Today, State Senator Derek Slap (D-West Hartford) voted to enhance and improve Connecticut’s statutes for hate crimes, seeking to better protect the people of Connecticut against undue discrimination and hate.

“With hate crimes doubling nationally in the last decade and more than 100 hate crimes reported each year in Connecticut, we need to make sure our communities are free from hate and intimidation,” said Sen. Slap. “This bill will make it easier to understand the penalties and consequences of hate crimes and ensures intimidation, physical harm, damage to houses of worship and other offenses will be treated with the seriousness they deserve.

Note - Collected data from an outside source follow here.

Relaxed surfaces of CsRbTa4F2O10 (I-4m2)

Miller indices refer to the conventional cell with roughly a = 7.5 Å, c = 10.3 Å. A slab's termination, or an adsorbate's site, needn't be the most stable one. Unless it was free, the lattice is the bulk crystal's, which may come from another functional.

A (101) slab (4 Cs, 8 F, 40 O, 4 Rb and 16 Ta atoms), relaxed in r2SCAN with the first 28 atoms held:
72
Lattice="7.5248 0 0 0 12.7306 0 0 0 28.5192" pbc="T T F"
O 2.401 2.722 12.063
O 5.124 2.722 12.063
O 1.361 9.087 12.063
O 6.163 9.087 12.063
Ta 3.762 4.089 12.288
Ta 0 10.454 12.288
Ta 1.775 0.921 12.431
Ta 5.75 0.921 12.431
Ta 1.988 7.286 12.431
Ta 5.537 7.286 12.431
O 0 1.49 12.848
O 2.37 5.389 12.767
O 5.155 5.389 12.767
O 3.762 7.855 12.848
O 1.392 11.754 12.767
O 6.133 11.754 12.767
O 2.401 1.113 14.26
O 5.124 1.113 14.26
O 1.361 7.478 14.26
O 6.163 7.478 14.26
F 3.762 3.544 14.354
F 0 9.91 14.354
Rb 0 3.988 14.679
Rb 3.762 10.353 14.679
Ta 3.762 1.739 15.495
Ta 0 8.104 15.495
Cs 3.762 6.059 16.196
Cs 0 12.424 16.196
O 3.767 5.633 7.965
O 7.521 11.999 7.965
F 0.033 1.924 8.818
F 3.73 8.29 8.818
Rb 3.735 2.225 9.104
Rb 0.028 8.59 9.104
Ta 0.002 0.067 9.53
Ta 3.76 6.433 9.53
O 1.644 0.53 10.465
O 5.887 0.537 10.451
Cs 7.511 4.233 10.53
O 3.758 4.665 10.495
O 2.118 6.895 10.465
O 5.4 6.903 10.451
Cs 3.776 10.598 10.53
O 0.004 11.03 10.495
F 3.764 0.316 12.046
F 7.523 6.682 12.046
O 3.971 0.071 16.476
O 2.453 2.502 16.534
O 5.253 2.762 16.486
O 7.316 6.436 16.476
O 1.31 8.867 16.534
O 6.035 9.128 16.486
F 0.033 2.222 18.005
O 1.358 4.678 17.969
F 3.729 8.587 18.005
O 2.405 11.044 17.969
Ta 5.504 2.833 18.332
Ta 0.042 6.014 18.311
Ta 5.783 9.198 18.332
Ta 3.72 12.379 18.311
Ta 1.92 2.887 18.717
Ta 1.842 9.252 18.717
O 5.199 1.019 18.785
O 3.816 3.401 18.832
O 6.344 4.528 18.753
O 6.088 7.384 18.785
O 7.471 9.767 18.832
O 4.943 10.894 18.753
O 2.475 0.936 18.855
O 1.287 7.301 18.855
O 1.337 3.146 20.32
O 2.425 9.511 20.32

A (211) slab (4 Cs, 8 F, 40 O, 4 Rb and 16 Ta atoms), relaxed in r2SCAN with the first 27 atoms held:
72
Lattice="7.3941 0 0 3.3013 12.2951 0 0 0 30.0551" pbc="T T F"
O 5.112 4.776 13.015
O 2.28 4.687 13.058
Ta 3.675 1.262 13.31
O 8.516 10.062 13.429
F 5.73 9.958 13.478
O 5.114 2.222 14.241
O 2.282 2.132 14.284
O 7.394 3.772 14.312
Cs 3.565 7.936 14.449
O 7.13 12.1 14.586
Ta 5.525 4.075 14.743
Ta 1.869 3.919 14.818
Ta 7.284 10.194 14.924
O 7.262 8.235 15.072
Rb 0.132 0.123 15.248
O 3.697 4.306 15.424
F 8.795 5.914 15.42
O 6.009 5.811 15.469
O 8.677 10.409 16.213
O 5.845 10.32 16.256
Ta 7.241 6.895 16.508
O 1.385 3.4 16.626
F 5.993 3.297 16.676
O 8.679 7.855 17.439
O 5.848 7.766 17.482
O 3.565 9.406 17.51
Cs 3.829 1.275 17.647
O 3.325 11.635 7.18
O 3.431 8.824 8.637
Ta 3.375 10.788 8.698
Rb 4 1.432 9.286
O 4.885 11.305 9.737
O 9.318 11.274 9.759
F 2.344 3.887 10.253
O 5.168 4.086 10.339
Ta 3.468 7.978 10.355
O 3.456 6.207 10.712
O 7.103 10.325 11.074
O 9.352 8.649 11.196
O 4.876 8.704 11.243
Ta 3.846 4.36 11.507
Cs 7.491 2.595 11.557
Ta 5.298 10.762 11.574
Ta 8.911 10.519 11.687
O 3.721 2.444 11.833
F 5.209 0.192 12.127
O 3.41 10.845 12.056
O 2.389 0.142 12.224
Rb 7.428 6.582 12.718
O 7.423 5.422 17.814
O 7.391 1.539 18.096
Ta 7.564 3.586 18.067
Ta 9.094 9.635 18.083
Ta 5.386 9.535 18.215
O 7.276 10.057 18.517
F 4.907 11.584 18.694
O 9.731 11.184 19.128
O 5.941 3.617 19.295
O 1.536 3.565 19.386
Rb 3.586 6.459 19.437
Ta 7.413 0.428 19.582
F 9.348 8.64 19.782
O 5.083 8.881 19.852
O 5.925 1.238 20.463
O 1.297 1.113 20.759
Ta 5.59 3.064 21.028
Ta 1.777 3.177 21.236
Cs 7.212 7.331 21.23
O 3.697 2.738 21.399
F 5.282 4.959 21.499
O 1.914 4.864 21.733
O 7.257 3.082 21.92

A (211) slab (6 Cs, 12 F, 60 O, 6 Rb and 24 Ta atoms), relaxed in r2SCAN with the first 27 atoms held:
108
Lattice="7.3941 0 0 3.3013 12.2951 0 0 0 36.4508" pbc="T T F"
O 8.677 10.409 16.213
O 5.845 10.32 16.256
Ta 7.241 6.895 16.508
O 1.385 3.4 16.626
F 5.993 3.297 16.676
O 8.679 7.855 17.439
O 5.848 7.766 17.482
O 3.565 9.406 17.51
Cs 3.829 1.275 17.647
O 7.394 5.439 17.784
Ta 9.09 9.709 17.941
Ta 5.435 9.552 18.016
Ta 7.548 3.532 18.122
O 7.526 1.574 18.27
Rb 3.697 5.757 18.446
O 7.262 9.94 18.622
F 4.966 11.547 18.618
O 9.574 11.444 18.667
O 1.547 3.748 19.411
O 6.109 3.658 19.454
Ta 0.11 0.234 19.706
O 4.951 9.034 19.824
F 9.559 8.93 19.874
O 1.549 1.193 20.637
O 6.111 1.104 20.68
O 3.829 2.744 20.708
Cs 7.394 6.908 20.845
O 3.343 11.549 7.187
O 3.487 8.774 8.683
Ta 3.417 10.739 8.722
Rb 4 1.112 9.373
O 4.937 11.307 9.729
O 9.354 11.228 9.771
F 2.338 3.769 10.214
O 5.189 3.92 10.262
Ta 3.526 7.923 10.393
O 3.521 6.129 10.699
O 7.154 10.301 11.078
O 9.401 8.592 11.219
O 4.938 8.661 11.26
Ta 3.859 4.23 11.397
Cs 7.503 2.406 11.577
Ta 5.351 10.768 11.572
Ta 8.957 10.477 11.724
O 3.761 2.352 11.885
O 3.458 10.806 12.029
F 5.269 0.135 12.188
O 2.452 0.115 12.253
Rb 7.435 6.589 12.58
O 5.061 4.693 12.945
O 2.317 4.546 13.015
O 8.571 9.98 13.446
Ta 3.722 1.268 13.45
F 5.748 9.945 13.452
O 2.286 2.064 14.347
O 5.136 2.178 14.299
O 7.383 3.785 14.298
O 7.172 12 14.521
Ta 5.499 4.136 14.701
Ta 1.882 3.936 14.769
Cs 3.62 7.981 14.802
O 7.27 8.21 15.016
Ta 7.259 10.141 15.011
F 8.782 5.927 15.341
O 3.703 4.316 15.419
O 6.007 5.854 15.377
Rb 7.487 0.371 15.772
O 3.59 11.077 20.937
Ta 5.682 2.897 21.212
Ta 1.947 3.05 21.166
O 3.715 7.22 21.431
Ta 3.731 9.199 21.496
O 7.51 3.262 21.789
O 2.457 4.773 21.836
F 5.21 4.838 21.809
Rb 7.456 11.018 21.814
O 9.685 9.341 22.65
O 5.111 9.411 22.757
Ta 3.629 5.951 22.882
F 2.428 2.254 23.035
O 5.187 2.297 23.022
O 2.258 6.771 23.818
O 5.114 6.795 23.766
O 7.371 8.43 23.943
O 3.811 4.392 24.18
Cs 3.578 12.269 24.166
Ta 3.97 2.569 24.422
O 3.781 0.485 24.554
Ta 5.519 8.551 24.559
Ta 9.181 8.482 24.684
O 3.678 8.957 24.988
F 8.71 10.494 25.176
O 6.127 10.097 25.618
O 2.316 2.57 25.667
O 5.311 2.567 25.786
Rb 7.377 5.267 25.77
Ta 7.087 11.684 26.036
F 5.763 7.47 26.191
O 8.867 7.73 26.26
O 2.293 0.187 26.897
O 5.072 0.081 27.192
Ta 1.963 2.042 27.395
Ta 5.547 2.162 27.621
Cs 3.635 6.194 27.733
O 7.466 1.71 27.756
F 1.64 3.933 27.882
O 5.708 3.833 28.172
O 3.63 2.078 28.289

A (213) slab (5 Cs, 10 F, 50 O, 5 Rb and 20 Ta atoms), relaxed in r2SCAN with the first 33 atoms held:
90
Lattice="7.3941 0 0 -3.5651 16.3846 0 0 0 28.2668" pbc="T T F"
O 4.093 5.808 12.326
O -1.755 15.962 12.264
O 2.808 15.984 12.36
Rb 0.396 5.091 12.492
O 1.813 10.583 12.624
O -1.019 10.606 12.721
Ta 0.374 11.91 12.792
F 1.928 13.373 12.878
O -0.858 13.399 12.989
Cs 4.093 2.499 13.092
O 0.396 1.826 13.248
O 5.478 7.985 13.195
F 2.692 8.011 13.306
Ta -1.342 15.05 13.89
O 0.528 15.576 13.858
Ta 4.246 6.734 14.026
O 4.225 14.374 14.136
Ta 2.397 15.089 14.059
O 5.639 5.594 14.663
O 0.528 11.824 14.726
O 2.808 5.616 14.76
Rb 4.225 11.108 14.892
O 1.813 0.216 15.024
O 6.375 0.238 15.12
Ta 0.374 1.543 15.191
F 1.928 3.005 15.277
O 6.536 3.031 15.389
Cs 0.528 8.516 15.492
O 4.225 7.843 15.648
O 1.913 14.002 15.594
F -0.873 14.028 15.706
Ta 6.052 4.682 16.29
O 0.528 5.208 16.257
O 5.816 4.115 7.362
O 0.699 11.421 7.753
Cs 0.353 6.87 8.314
O 2.98 5.105 8.863
O 0.549 3.437 8.951
Ta 5.91 3.434 8.951
O 4.107 2.563 9.05
F -1.342 12.558 9.196
Ta 0.092 11.207 9.373
Ta 2.354 3.247 9.58
O -1.082 9.763 9.829
O 1.651 10.031 9.925
Rb -0.358 15.24 9.948
O -3.211 15.971 9.966
O 5.531 4.893 10.056
Ta 3.766 5.847 10.435
O 2.63 7.348 10.515
F 5.297 7.367 10.459
Cs 3.609 13.017 10.487
F 6.404 2 10.648
O 1.873 1.795 10.662
O 0.617 12.326 10.902
O 2.636 4.302 11.118
Ta 0.379 0.614 11.428
Ta 2.153 9.087 11.416
O 4.055 9.555 11.468
Ta -1.499 9.047 11.624
O 0.354 8.351 11.727
Ta 0.649 12.779 16.311
O 4.226 4.062 16.508
Ta 2.43 4.781 16.496
F -1.907 9.569 16.764
O 2.009 11.523 16.985
O 0.337 1.355 17.194
O -0.84 11.749 17.165
O 5.721 6.4 17.414
Ta 4.373 7.683 17.493
O 2.982 6.327 17.553
Cs -2.823 14.852 17.707
O 2.01 3.778 18.127
F 6.427 3.941 18.102
O 2.83 8.897 18.092
O 0.646 13.709 18.26
Rb 4.998 1.651 18.414
Ta -1.393 10.498 18.541
Ta 2.341 10.607 18.567
Ta 1.225 2.087 18.704
O 0.471 10.013 18.827
O 4.169 11.158 18.78
O 5.373 8.706 18.946
O 2.475 0.84 19.071
Rb 0.401 5.948 19.343
Ta 0.483 13.021 19.95
O -0.987 11.934 19.966
O 0.066 2.176 20.054
O 1.909 11.874 20.108
F 0.464 14.311 21.299

A (112) slab (3 Cs, 6 F, 30 O, 3 Rb and 12 Ta atoms), relaxed in r2SCAN with the first 20 atoms held:
54
Lattice="7.3941 0 0 0 10.6417 0 0 0 28.485" pbc="T T F"
Ta 3.982 3.915 12.413
Ta 0.11 9.236 12.377
F 1.664 0 12.791
O 5.375 2.66 12.776
O 6.272 0 12.906
O 2.544 2.66 12.875
O 3.961 0.692 14.242
Ta 5.788 1.406 14.156
O 0.264 1.925 14.242
O 3.961 4.629 14.242
Cs 0.264 5.321 14.242
Rb 3.961 7.981 14.242
O 0.264 8.716 14.242
Ta 2.133 1.406 14.329
O 1.649 0 15.579
O 5.378 2.66 15.61
F 6.257 0 15.694
O 2.546 2.66 15.709
Ta 3.939 3.915 16.072
Ta 0.417 9.236 16.108
F 6.686 9.144 7.455
O 1.742 9.934 8.242
Ta 0.546 8.794 8.857
O 6.42 7.24 9.202
O 1.746 7.315 9.234
Cs 4.309 9.653 9.196
O 7.38 9.715 10.428
O 4.069 6.994 10.688
Ta 5.947 6.531 10.812
O 2.845 4.536 10.929
Ta 2.188 6.469 10.913
Rb 0.409 2.877 10.999
O 0.385 5.769 11.099
O 5.399 4.768 11.407
O 1.62 8.089 11.867
O 6.208 7.833 12.173
F 2.691 6.033 12.847
F 5.23 6.033 15.638
O 1.714 7.833 16.312
O 6.302 8.089 16.618
O 2.522 4.768 17.078
O 0.143 5.769 17.386
Rb 0.119 2.877 17.486
O 5.076 4.536 17.556
Ta 5.734 6.469 17.572
Ta 1.975 6.531 17.673
O 3.853 6.994 17.797
O 0.542 9.715 18.057
O 1.502 7.24 19.283
O 6.175 7.315 19.251
Cs 3.613 9.653 19.289
Ta 7.375 8.794 19.628
O 6.18 9.934 20.243
F 1.235 9.144 21.03

A (112) slab (5 Cs, 10 F, 50 O, 5 Rb and 20 Ta atoms), relaxed in r2SCAN with the first 20 atoms held:
90
Lattice="7.3941 0 0 0 10.6417 0 0 0 35.8744" pbc="T T F"
Ta 3.939 3.915 16.072
Ta 0.417 9.236 16.108
F 5.493 5.321 16.486
O 1.81 7.981 16.471
O 2.707 5.321 16.6
O 6.373 7.981 16.57
Cs 4.093 0 17.937
Rb 0.396 2.66 17.937
O 4.093 3.396 17.937
O 0.396 6.012 17.937
Ta 2.223 6.726 17.85
O 4.093 7.246 17.937
O 0.396 9.95 17.937
Ta 5.962 6.726 18.024
O 5.478 5.321 19.274
O 1.813 7.981 19.304
F 2.692 5.321 19.389
O 6.375 7.981 19.403
Ta 4.246 3.915 19.802
Ta 0.374 9.236 19.767
F 6.348 9.22 7.636
O 1.608 9.708 8.037
Ta 0.382 8.719 8.819
O 6.312 7.146 9.237
O 1.61 7.241 9.265
Cs 4.076 9.768 9.416
O 0.05 9.645 10.421
O 3.98 7.052 10.837
O 2.695 4.617 10.899
Ta 2.088 6.492 10.927
Ta 5.852 6.518 10.885
Rb 0.234 2.935 11.102
O 0.282 5.831 11.279
O 5.273 4.749 11.381
O 1.658 8.087 11.963
O 6.162 7.856 12.233
Ta 0.108 9.205 12.408
Ta 3.786 4.087 12.465
F 1.587 0.067 12.743
O 5.121 2.591 12.708
O 6.265 10.616 12.844
O 2.498 2.73 12.853
F 2.664 5.872 12.942
Ta 5.645 1.409 14.05
O 0.181 1.963 14.128
Rb 3.782 8.351 14.055
O 3.854 0.68 14.217
O 0.357 8.726 14.242
Ta 2.022 1.439 14.307
O 4.211 4.62 14.257
Cs 0.198 5.384 14.463
O 1.589 0.074 15.592
O 5.317 2.577 15.6
O 2.497 2.734 15.646
F 6.232 10.58 15.61
O 5.688 2.734 20.228
O 6.597 0.074 20.282
O 2.869 2.577 20.274
F 1.953 10.58 20.264
Cs 0.593 5.384 21.411
Ta 6.164 1.439 21.568
O 3.974 4.62 21.618
O 0.434 8.726 21.632
O 4.331 0.68 21.657
O 0.611 1.963 21.746
Ta 2.54 1.409 21.824
Rb 4.404 8.351 21.819
F 5.521 5.872 22.932
O 5.687 2.73 23.021
O 1.92 10.616 23.03
F 6.598 0.067 23.132
O 3.065 2.591 23.166
Ta 4.4 4.087 23.409
Ta 0.684 9.205 23.467
O 2.024 7.856 23.641
O 6.528 8.087 23.912
O 2.913 4.749 24.494
O 0.509 5.831 24.595
Rb 0.557 2.935 24.773
Ta 6.097 6.492 24.947
O 5.491 4.617 24.976
Ta 2.333 6.518 24.989
O 4.206 7.052 25.037
O 0.741 9.645 25.453
Cs 4.11 9.768 26.458
O 1.873 7.146 26.637
O 6.575 7.241 26.609
Ta 0.41 8.719 27.055
O 6.578 9.708 27.837
F 1.838 9.22 28.238

A (100) slab (3 Cs, 6 F, 30 O, 3 Rb and 12 Ta atoms), relaxed in r2SCAN with the first 23 atoms held:
54
Lattice="7.5248 0 0 0 10.2686 0 0 0 27.698" pbc="T T F"
O 1.392 2.567 11.983
O 6.133 2.567 11.983
O 2.401 5.134 11.952
O 5.124 5.134 11.952
Ta 0 1.236 12.366
Ta 3.762 6.37 12.579
O 1.361 0 12.992
O 6.163 0 12.992
O 2.37 7.701 12.961
O 5.155 7.701 12.961
F 0 2.017 14.353
Rb 3.762 2.567 14.353
Cs 0 5.134 14.353
O 3.762 5.664 14.353
F 0 8.252 14.353
Ta 1.988 9.033 14.353
Ta 5.537 9.033 14.353
O 3.762 9.739 14.353
O 1.361 0 15.715
O 6.163 0 15.715
O 2.37 7.701 15.746
O 5.155 7.701 15.746
Ta 3.762 6.37 16.128
O 3.762 7.092 7.41
O 0 0.379 7.593
Ta 3.762 6.196 8.884
Ta 0 1.453 8.956
O 2.253 5.148 9.144
O 5.271 5.148 9.144
O 1.555 2.513 9.215
O 5.97 2.513 9.214
F 3.762 7.38 10.468
O 0 0.429 10.563
F 3.762 3.205 10.625
Ta 1.766 3.883 10.628
Ta 5.759 3.883 10.628
O 0 4.567 10.643
Cs 3.763 0.199 10.989
Rb 0 7.741 11.312
O 2.421 4.972 16.489
O 5.103 4.972 16.489
Ta 0 0.573 17.039
O 0 4.194 17.252
O 1.377 1.835 17.685
O 6.148 1.835 17.685
F 3.762 2.983 17.694
Ta 1.776 3.722 17.806
Ta 5.748 3.722 17.806
F 3.761 6.951 17.991
Cs 3.764 10.001 18.008
O 0 9.524 18.21
Rb 0.002 6.712 19.159
O 1.802 4.413 19.41
O 5.723 4.413 19.41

I’m grateful to Senator Winfield and the Judiciary Committee for their work on this bill.”

Senate Bill 90 makes adjustments to hate crime statutes including combining protected classes (disability, gender identity/expression, race, religion, sex, sexual orientation, color, ethnicity, alienage, national origin and age) into one protected social category.

It relabels and consolidates existing laws, including intimidation based on bigotry or bias and hate crimes causing physical injury or contact, better aligning the state’s hate crime laws and making them simpler and easier to understand and enforce.

The bill also creates a dedicated hate crime for damaging houses of worship, with higher penalties if damage exceeds $10,000, and labels threatening a house of worship or religiously affiliated community center as a hate crime.

It further extends persistent offender status to offenders committing hate crimes multiple times, allows for a hate crimes diversion program as a condition of probation under accelerated rehabilitation, extends the attorney general’s authority to investigate hate crimes and initiate legal action and expands the Hate Crimes Investigative Unit’s duties to incorporate all hate crimes.

Additional provisions include a requirement for the Connecticut Sentencing Commission to review the appropriateness of state hate crime penalties and report recommendations by January 1, 2027.

With the bill’s passage today, it next heads to the House for further consideration.